Vandy plan won't catch on
Given all the opinion-voicing and hand-wringing that's been going on about Maurice Clarett, it was probably rather easy to overlook the decision by Vanderbilt University chancellor E. Gordon Gee to eliminate his institution's athletic department. (Sorry, Dr. Gee; it's "restructure.")
To help you put that into perspective, that's like General Motors shutting down half of the Lordstown operation.
What adds some intrigue to all this is the fact that Gee was formerly president at Ohio State. Before that, he was at West Virginia and Colorado, and those schools, during his tenure, both played in bowl games that were recognized at the time as being for the championship of major college football.
Granted, Vandy probably never will play for such a title in any major sport in your lifetime or mine.
This season is the 114th for football at Vanderbilt, for instance, and the program has competed in only three bowl games.
Vanderbilt is a charter member of the Southeastern Conference and never has won a conference championship in football. That covers a span of 70 years.
Extreme optimism
So, even though school officials insist the move doesn't signal a de-emphasizing of athletics at Vanderbilt, you can't help but sense the rival coaches in the SEC have to control themselves from chalking up an automatic "W" when they see the Commodores on the schedule.
"We're in Division I, we're in the SEC, we're going to a bowl game and we're going pretty soon," said David Williams, Gee's vice chancellor, right-hand man and evidently, an extreme optimist.
Gee suggested that the school will attract better recruits because, deep down, the athletes who choose to attend Vanderbilt really want to be students first and athletes second.
And that may very well be true at Vanderbilt, a school whose academic reputation rivals that of Stanford, Duke and any of the Ivy League institutions.

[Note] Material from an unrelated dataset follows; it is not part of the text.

C 2.22 7.59 19.93; C 1.67 8.27 18.68; S 1.55 7.09 17.29", "C 6.30 9.66 22.38; C 6.80 9.82 20.95; C 5.79 9.32 19.92; C 6.35 9.37 18.52; S 5.19 8.60 17.31", "C -2.99 11.73 21.84; C -1.83 11.38 20.92; C -2.21 10.44 19.78; C -3.04 11.11 18.69; S -3.28 9.93 17.31", "C -2.17 7.38 22.30; C -1.47 7.13 20.97; C -2.44 6.65 19.89; C -1.76 6.52 18.54; S -2.91 5.76 17.31", "C 2.67 4.25 22.38; C 3.35 4.21 21.02; C 2.41 3.76 19.91; C 3.09 3.73 18.55; S 1.97 2.96 17.31"], "atoms_of_the_face_that_they_are_bonded_to": "Zn 6.42 1.65 15.41; Zn -0.17 1.75 15.50; Zn 4.90 4.61 15.40; Zn -1.71 4.70 15.50; Zn 3.06 7.33 15.49; Zn -3.24 7.26 15.45; Zn 1.56 10.30 15.51; Zn -4.75 10.20 15.41; Zn 0.10 7.41 15.42; Zn 6.36 7.49 15.51; Zn -1.76 10.14 15.51; Zn 4.84 10.06 15.45; Zn 3.14 1.90 15.50; Zn 9.77 1.83 15.41; Zn 1.60 4.47 15.45; Zn 7.90 4.56 15.49"}, "run_times": ["search for a layer's packing with the learned potential PET-MAD and D3(BJ), 9 runs (166 to 278 atoms): 11 to 918 s each on 32 vCPUs (AMD EPYC).", "r²SCAN+rVV10 relaxation, with the learned potential PET-MAD choosing the steps, 3 runs (152 to 236 atoms): 59 to 423 s each on 16 vCPUs (Intel Xeon).", "r²SCAN+rVV10 single point, with a search for lower electronic states, 11 runs (152 to 248 atoms): 93 to 524 s each on 16 vCPUs (AMD EPYC, Intel Xeon).", "anneals by molecular dynamics, and relaxations with a learned potential, and not DFT, 8 runs (164 to 248 atoms): 145 to 251 s each on one shared H100.", "r²SCAN+rVV10 start of a relaxation, with the learned potential PET-MAD choosing the steps, 40 runs (164 to 248 atoms): 50 to 358 s each on 16 vCPUs (AMD EPYC, Intel Xeon).", "r²SCAN+rVV10 relaxation of a molecule in the DFT code, with the learned potential PET-MAD choosing the steps, 2 runs (3 to 15 atoms): 24 to 33 s each on 8 vCPUs (AMD EPYC, Intel Xeon).", "r²SCAN+rVV10 single point of a molecule in the DFT code, with a search for lower electronic states, 2 runs (3 to 15 atoms): 27 s each on 8 vCPUs (AMD EPYC, Intel Xeon).", "search for a layer's weakest molecule with the learned potential PET-MAD and D3(BJ) (264 atoms): 138 s on 16 vCPUs (Intel Xeon).", "rev-vdW-DF2 single point, with a search for lower electronic states, 9 runs (152 to 248 atoms): 69 to 292 s each on 16 vCPUs (AMD EPYC, Intel Xeon).", "optB88-vdW single point, with a search for lower electronic states, 9 runs (152 to 248 atoms): 76 to 237 s each on 16 vCPUs (AMD EPYC, Intel Xeon).", "HSE06-D3(BJ) single point, with a search for lower electronic states, 9 runs (152 to 248 atoms): 293 to 1,347 s each on 16 vCPUs (AMD EPYC, Intel Xeon).", "rev-vdW-DF2 single point of a molecule in the DFT code, with a search for lower electronic states, 2 runs (3 to 15 atoms): 11 to 24 s each on 8 vCPUs (AMD EPYC).", "optB88-vdW single point of a molecule in the DFT code, with a search for lower electronic states, 2 runs (3 to 15 atoms): 11 to 21 s each on 8 vCPUs (AMD EPYC).", "HSE06-D3(BJ) single point of a molecule in the DFT code, with a search for lower electronic states, 2 runs (3 to 15 atoms): 11 to 27 s each on 8 vCPUs (AMD EPYC)."]}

It doesn't get you many wins in the ultra-competitive SEC, though, especially in football. And, like just about everywhere else, in the football-crazy South, success on the field almost always translates into increased giving by alumni.

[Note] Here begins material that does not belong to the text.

meV, and so the Huang–Rhys factor is 4.0. That makes the band 0.50 eV wide at half its height in the cold, and 0.51 eV at 300 K. The two states' parabolas cross 10.0 eV up, which is the classical barrier to capture without light. Any error in DD-RSH-CAM's gap passes into these energies. Stiff modes rule the phonons' mean energy, so the Huang–Rhys factor is a lower bound. This isn't the light of a transition within Mo's own d or f shells, which wasn't calculated. This hybrid's light, as it's calculated here, wasn't checked against measurement.", "Where Mo has a partly filled d or f shell, its levels are less sure, since its starting structures and spins come from semilocal functionals, and a hybrid too can misplace such a shell."]}, "run_times": ["HSE06 single point, with a search for lower states, in our DFT code, 2 runs (128 to 129 atoms): 93 to 159 s each on 8 vCPUs (AMD EPYC).", "HSE06 relaxation, with a search for lower states, in our DFT code, 9 runs (128 to 129 atoms): 114 to 1,422 s each on 8 vCPUs (AMD EPYC, Intel Xeon).", "HSE06 band edges of the host in our DFT code (2 atoms): 4 s on 16 vCPUs (AMD EPYC).", "DD-RSH-CAM single point, with a search for lower states, in our DFT code, 2 runs (128 to 129 atoms): 124 to 202 s each on 8 vCPUs (AMD EPYC).", "DD-RSH-CAM relaxation, with a search for lower states, in our DFT code, 9 runs (128 to 129 atoms): 118 to 2,942 s each on 8 vCPUs (AMD EPYC, Intel Xeon).", "DD-RSH-CAM band edges of the host in our DFT code (2 atoms): 6 s on 16 vCPUs (AMD EPYC).", "HSE06 single point of a reference in our DFT code (1 atoms): 22 s on 8 vCPUs (AMD EPYC).", "r²SCAN single point, with a search for lower states, in our DFT code, 4 runs (128 to 129 atoms): 45 to 64 s each on 8 vCPUs (AMD EPYC, Intel Xeon).", "r²SCAN single point of a reference in our DFT code (1 atoms): 4 s on 8 vCPUs (AMD EPYC).", "G₀W₀ of the host in our DFT code (2 atoms): 6 s on 16 vCPUs (AMD EPYC).", "G₀W₀ of a doped supercell in our DFT code (129 atoms): 180 s on 16 vCPUs (Intel Xeon)."]}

And money is the lifeblood of any institution, particularly to private ones like Vanderbilt.
Too much money generated
Football coaches around the SEC were understandably doubtful that their schools would choose to follow suit.
Auburn's Tommy Tuberville no doubt echoed the sentiments of many of his coaching fraternity brothers: "I don't think there's too many teams in the SEC that will make that move because of the money generated. Athletics is just as important to the careers of young people and the things they do and the things they learn. I don't think downgrading or overlooking athletics is something you're going to see too much of in this league."
In other words, don't expect Auburn to overturn the last 50 years of unbridled spending in order to keep up with the Jones' (or, in their case, the Tide).
In 1985, when Mike Gottfried was about to be introduced as the new football coach to an assemblage of media at the University of Pittsburgh, then-university president, Dr. Wesley Posvar, leaned to one noted sports columnist and asked, "Do you think all you guys would be here if we were announcing we'd been awarded $10 million for a research project?"
Well, no, of course not. But when was the last time 60,000 people went to see somebody split an atom?
Therein lies the truth about big-time college sports, whether or not we want to admit it -- research grants and education are what the universities were created for, but it sure doesn't hurt to have 100,000 people or so on campus a half-dozen Saturdays every fall.